What this task involves:
Return only that part of the material below which starts with the line containing "LuTi2TaO8 (space group" and goes on through the line containing "Ta2V3Mn (space group", restated exactly.

Data for this exercise:
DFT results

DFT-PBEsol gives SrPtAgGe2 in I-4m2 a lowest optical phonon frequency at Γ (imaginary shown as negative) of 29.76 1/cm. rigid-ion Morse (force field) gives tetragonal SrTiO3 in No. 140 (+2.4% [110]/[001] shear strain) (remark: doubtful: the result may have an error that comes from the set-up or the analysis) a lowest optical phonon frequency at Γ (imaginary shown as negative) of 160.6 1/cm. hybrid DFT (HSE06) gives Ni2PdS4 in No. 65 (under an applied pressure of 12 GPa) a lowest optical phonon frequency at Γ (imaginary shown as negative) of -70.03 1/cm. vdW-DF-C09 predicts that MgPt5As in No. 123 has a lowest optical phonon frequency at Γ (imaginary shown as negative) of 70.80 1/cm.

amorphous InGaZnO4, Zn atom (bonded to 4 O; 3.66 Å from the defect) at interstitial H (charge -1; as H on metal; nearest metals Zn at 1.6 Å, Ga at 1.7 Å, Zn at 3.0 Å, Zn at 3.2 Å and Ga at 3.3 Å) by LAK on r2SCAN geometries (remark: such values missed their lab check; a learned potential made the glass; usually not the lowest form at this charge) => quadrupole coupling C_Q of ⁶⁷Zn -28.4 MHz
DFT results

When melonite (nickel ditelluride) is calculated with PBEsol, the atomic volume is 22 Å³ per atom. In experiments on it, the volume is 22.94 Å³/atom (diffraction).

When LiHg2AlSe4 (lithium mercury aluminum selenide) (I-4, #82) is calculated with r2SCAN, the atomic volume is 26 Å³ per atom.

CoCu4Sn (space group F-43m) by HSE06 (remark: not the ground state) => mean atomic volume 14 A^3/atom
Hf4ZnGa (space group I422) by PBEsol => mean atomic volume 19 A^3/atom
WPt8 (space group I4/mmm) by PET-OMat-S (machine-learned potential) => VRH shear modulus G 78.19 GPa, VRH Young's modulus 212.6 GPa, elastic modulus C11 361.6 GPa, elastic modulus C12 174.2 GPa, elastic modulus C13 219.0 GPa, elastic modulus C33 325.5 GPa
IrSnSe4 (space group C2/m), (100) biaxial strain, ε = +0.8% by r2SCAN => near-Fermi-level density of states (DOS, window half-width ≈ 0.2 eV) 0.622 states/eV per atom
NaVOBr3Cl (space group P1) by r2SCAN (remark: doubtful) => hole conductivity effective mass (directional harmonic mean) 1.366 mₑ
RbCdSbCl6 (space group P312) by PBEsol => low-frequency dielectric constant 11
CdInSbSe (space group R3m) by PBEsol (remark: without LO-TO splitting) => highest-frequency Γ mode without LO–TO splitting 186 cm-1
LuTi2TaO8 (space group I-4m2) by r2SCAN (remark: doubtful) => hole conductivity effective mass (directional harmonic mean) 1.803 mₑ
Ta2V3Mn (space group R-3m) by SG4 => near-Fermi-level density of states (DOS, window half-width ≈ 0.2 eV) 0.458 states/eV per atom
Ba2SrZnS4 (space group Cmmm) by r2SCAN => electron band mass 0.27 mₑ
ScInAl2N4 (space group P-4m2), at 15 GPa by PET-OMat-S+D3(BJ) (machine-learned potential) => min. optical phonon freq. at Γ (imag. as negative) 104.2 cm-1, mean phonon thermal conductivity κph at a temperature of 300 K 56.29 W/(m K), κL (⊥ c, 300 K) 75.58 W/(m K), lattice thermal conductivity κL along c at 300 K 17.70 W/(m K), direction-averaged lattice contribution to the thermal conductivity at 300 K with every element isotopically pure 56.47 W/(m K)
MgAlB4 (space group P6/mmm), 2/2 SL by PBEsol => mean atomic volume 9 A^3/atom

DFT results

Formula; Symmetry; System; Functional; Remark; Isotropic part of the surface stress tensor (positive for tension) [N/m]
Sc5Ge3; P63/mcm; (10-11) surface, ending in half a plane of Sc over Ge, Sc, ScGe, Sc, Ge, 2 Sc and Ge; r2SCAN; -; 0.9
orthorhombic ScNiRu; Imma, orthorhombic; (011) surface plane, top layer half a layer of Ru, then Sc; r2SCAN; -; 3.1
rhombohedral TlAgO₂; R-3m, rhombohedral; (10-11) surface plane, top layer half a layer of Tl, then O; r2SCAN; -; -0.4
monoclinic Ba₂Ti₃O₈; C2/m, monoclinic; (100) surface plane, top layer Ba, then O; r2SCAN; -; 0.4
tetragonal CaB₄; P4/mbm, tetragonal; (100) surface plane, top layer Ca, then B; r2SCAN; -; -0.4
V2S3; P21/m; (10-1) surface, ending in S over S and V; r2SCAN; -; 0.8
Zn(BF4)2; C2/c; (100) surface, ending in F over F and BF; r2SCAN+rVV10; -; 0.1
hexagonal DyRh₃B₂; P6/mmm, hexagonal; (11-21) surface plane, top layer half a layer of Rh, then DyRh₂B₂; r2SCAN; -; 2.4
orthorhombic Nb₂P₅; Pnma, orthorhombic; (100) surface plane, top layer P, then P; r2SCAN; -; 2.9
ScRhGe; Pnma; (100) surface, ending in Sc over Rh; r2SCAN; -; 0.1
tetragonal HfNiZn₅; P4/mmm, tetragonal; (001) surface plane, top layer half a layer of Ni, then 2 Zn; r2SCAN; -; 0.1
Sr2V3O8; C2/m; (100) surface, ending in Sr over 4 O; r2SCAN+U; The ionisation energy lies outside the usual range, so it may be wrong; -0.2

--

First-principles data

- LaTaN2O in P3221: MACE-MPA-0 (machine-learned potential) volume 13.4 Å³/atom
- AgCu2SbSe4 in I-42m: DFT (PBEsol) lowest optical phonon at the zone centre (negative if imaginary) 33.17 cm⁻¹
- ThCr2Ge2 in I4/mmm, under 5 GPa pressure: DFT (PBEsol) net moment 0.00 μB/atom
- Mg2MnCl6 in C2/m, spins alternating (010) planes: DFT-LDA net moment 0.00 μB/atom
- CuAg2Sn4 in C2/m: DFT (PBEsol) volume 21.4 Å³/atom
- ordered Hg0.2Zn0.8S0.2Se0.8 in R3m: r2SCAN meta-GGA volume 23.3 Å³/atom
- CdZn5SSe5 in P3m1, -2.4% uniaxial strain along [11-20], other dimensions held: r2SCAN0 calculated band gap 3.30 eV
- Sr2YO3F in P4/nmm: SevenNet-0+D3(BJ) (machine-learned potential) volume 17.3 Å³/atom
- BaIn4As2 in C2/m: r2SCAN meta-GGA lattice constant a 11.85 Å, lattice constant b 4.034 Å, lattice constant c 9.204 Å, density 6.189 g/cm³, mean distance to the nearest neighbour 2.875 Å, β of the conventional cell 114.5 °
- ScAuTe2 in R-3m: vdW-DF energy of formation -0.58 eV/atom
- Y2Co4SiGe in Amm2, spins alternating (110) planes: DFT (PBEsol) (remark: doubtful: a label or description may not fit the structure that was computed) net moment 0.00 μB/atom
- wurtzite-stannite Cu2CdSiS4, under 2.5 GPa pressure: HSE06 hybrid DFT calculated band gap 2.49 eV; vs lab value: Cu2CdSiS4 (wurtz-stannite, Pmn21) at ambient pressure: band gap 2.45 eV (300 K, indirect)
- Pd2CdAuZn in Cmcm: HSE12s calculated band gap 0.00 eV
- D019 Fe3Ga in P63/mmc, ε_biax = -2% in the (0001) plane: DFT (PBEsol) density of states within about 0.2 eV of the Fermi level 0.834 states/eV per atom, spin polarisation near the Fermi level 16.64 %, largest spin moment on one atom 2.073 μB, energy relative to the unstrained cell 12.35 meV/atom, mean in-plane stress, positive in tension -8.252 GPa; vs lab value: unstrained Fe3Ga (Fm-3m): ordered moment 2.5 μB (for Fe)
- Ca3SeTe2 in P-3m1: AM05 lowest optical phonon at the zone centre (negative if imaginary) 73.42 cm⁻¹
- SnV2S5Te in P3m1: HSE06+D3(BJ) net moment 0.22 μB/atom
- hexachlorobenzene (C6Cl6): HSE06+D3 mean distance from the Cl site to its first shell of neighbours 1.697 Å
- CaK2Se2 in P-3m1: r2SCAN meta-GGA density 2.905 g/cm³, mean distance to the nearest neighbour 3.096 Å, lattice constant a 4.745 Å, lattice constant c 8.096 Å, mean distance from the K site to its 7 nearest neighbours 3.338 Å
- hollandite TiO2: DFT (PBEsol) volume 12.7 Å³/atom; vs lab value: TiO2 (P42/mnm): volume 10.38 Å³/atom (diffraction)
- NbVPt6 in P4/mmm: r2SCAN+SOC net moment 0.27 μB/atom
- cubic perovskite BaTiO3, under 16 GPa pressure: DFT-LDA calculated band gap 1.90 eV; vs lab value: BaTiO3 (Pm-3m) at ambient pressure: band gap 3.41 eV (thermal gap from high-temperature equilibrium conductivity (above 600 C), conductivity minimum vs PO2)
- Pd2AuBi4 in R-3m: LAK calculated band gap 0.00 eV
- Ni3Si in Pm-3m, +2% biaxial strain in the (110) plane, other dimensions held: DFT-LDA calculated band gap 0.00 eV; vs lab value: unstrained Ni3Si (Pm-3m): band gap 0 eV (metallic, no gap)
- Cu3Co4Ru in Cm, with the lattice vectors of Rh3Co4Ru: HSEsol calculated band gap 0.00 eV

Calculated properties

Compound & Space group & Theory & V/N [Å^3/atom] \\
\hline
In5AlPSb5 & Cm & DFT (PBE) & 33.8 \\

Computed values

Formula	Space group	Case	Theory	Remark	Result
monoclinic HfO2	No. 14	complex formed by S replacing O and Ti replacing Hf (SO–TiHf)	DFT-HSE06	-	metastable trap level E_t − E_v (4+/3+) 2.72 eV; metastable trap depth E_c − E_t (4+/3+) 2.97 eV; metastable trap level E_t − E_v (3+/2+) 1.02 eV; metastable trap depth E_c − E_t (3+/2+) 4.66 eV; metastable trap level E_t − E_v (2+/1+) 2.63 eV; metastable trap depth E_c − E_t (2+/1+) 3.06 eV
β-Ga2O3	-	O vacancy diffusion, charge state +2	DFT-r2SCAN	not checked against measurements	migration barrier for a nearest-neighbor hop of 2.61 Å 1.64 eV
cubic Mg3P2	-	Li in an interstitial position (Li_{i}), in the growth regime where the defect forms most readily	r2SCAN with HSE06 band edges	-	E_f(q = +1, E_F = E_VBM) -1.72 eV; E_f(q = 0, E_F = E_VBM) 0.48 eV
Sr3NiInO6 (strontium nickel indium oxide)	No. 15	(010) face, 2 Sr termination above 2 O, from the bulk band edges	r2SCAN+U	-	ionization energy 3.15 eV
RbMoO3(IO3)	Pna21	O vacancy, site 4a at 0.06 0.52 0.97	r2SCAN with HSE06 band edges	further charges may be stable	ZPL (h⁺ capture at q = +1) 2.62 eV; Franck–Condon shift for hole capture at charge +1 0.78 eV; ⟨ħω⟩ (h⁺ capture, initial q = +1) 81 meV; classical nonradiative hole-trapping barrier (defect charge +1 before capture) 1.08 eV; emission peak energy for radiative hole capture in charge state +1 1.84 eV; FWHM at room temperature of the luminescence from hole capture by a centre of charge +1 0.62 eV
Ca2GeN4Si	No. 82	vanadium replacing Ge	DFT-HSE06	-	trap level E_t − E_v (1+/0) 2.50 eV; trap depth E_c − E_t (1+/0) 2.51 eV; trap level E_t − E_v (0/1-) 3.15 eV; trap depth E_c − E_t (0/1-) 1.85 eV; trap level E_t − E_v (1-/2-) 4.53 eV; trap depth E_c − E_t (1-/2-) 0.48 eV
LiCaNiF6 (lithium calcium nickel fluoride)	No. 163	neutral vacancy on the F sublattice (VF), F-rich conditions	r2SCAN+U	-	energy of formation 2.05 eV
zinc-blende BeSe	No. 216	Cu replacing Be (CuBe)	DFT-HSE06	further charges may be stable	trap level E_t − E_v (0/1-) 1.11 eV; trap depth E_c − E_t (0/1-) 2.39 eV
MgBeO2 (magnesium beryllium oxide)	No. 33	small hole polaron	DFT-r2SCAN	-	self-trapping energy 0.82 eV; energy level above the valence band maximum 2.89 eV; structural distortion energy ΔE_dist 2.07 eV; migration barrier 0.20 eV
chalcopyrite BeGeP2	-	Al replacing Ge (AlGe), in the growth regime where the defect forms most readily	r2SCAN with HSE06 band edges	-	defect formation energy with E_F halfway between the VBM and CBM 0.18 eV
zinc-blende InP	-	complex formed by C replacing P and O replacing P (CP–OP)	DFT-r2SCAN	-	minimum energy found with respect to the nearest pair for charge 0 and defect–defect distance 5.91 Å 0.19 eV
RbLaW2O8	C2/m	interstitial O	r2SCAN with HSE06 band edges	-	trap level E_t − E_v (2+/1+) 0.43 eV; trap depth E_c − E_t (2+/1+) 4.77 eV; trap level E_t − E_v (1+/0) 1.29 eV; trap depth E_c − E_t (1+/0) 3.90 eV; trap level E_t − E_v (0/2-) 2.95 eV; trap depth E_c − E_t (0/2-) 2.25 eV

Response to this exercise:
LuTi2TaO8 (space group I-4m2) by r2SCAN (remark: doubtful) => hole conductivity effective mass (directional harmonic mean) 1.803 mₑ
Ta2V3Mn (space group R-3m) by SG4 => near-Fermi-level density of states (DOS, window half-width ≈ 0.2 eV) 0.458 states/eV per atom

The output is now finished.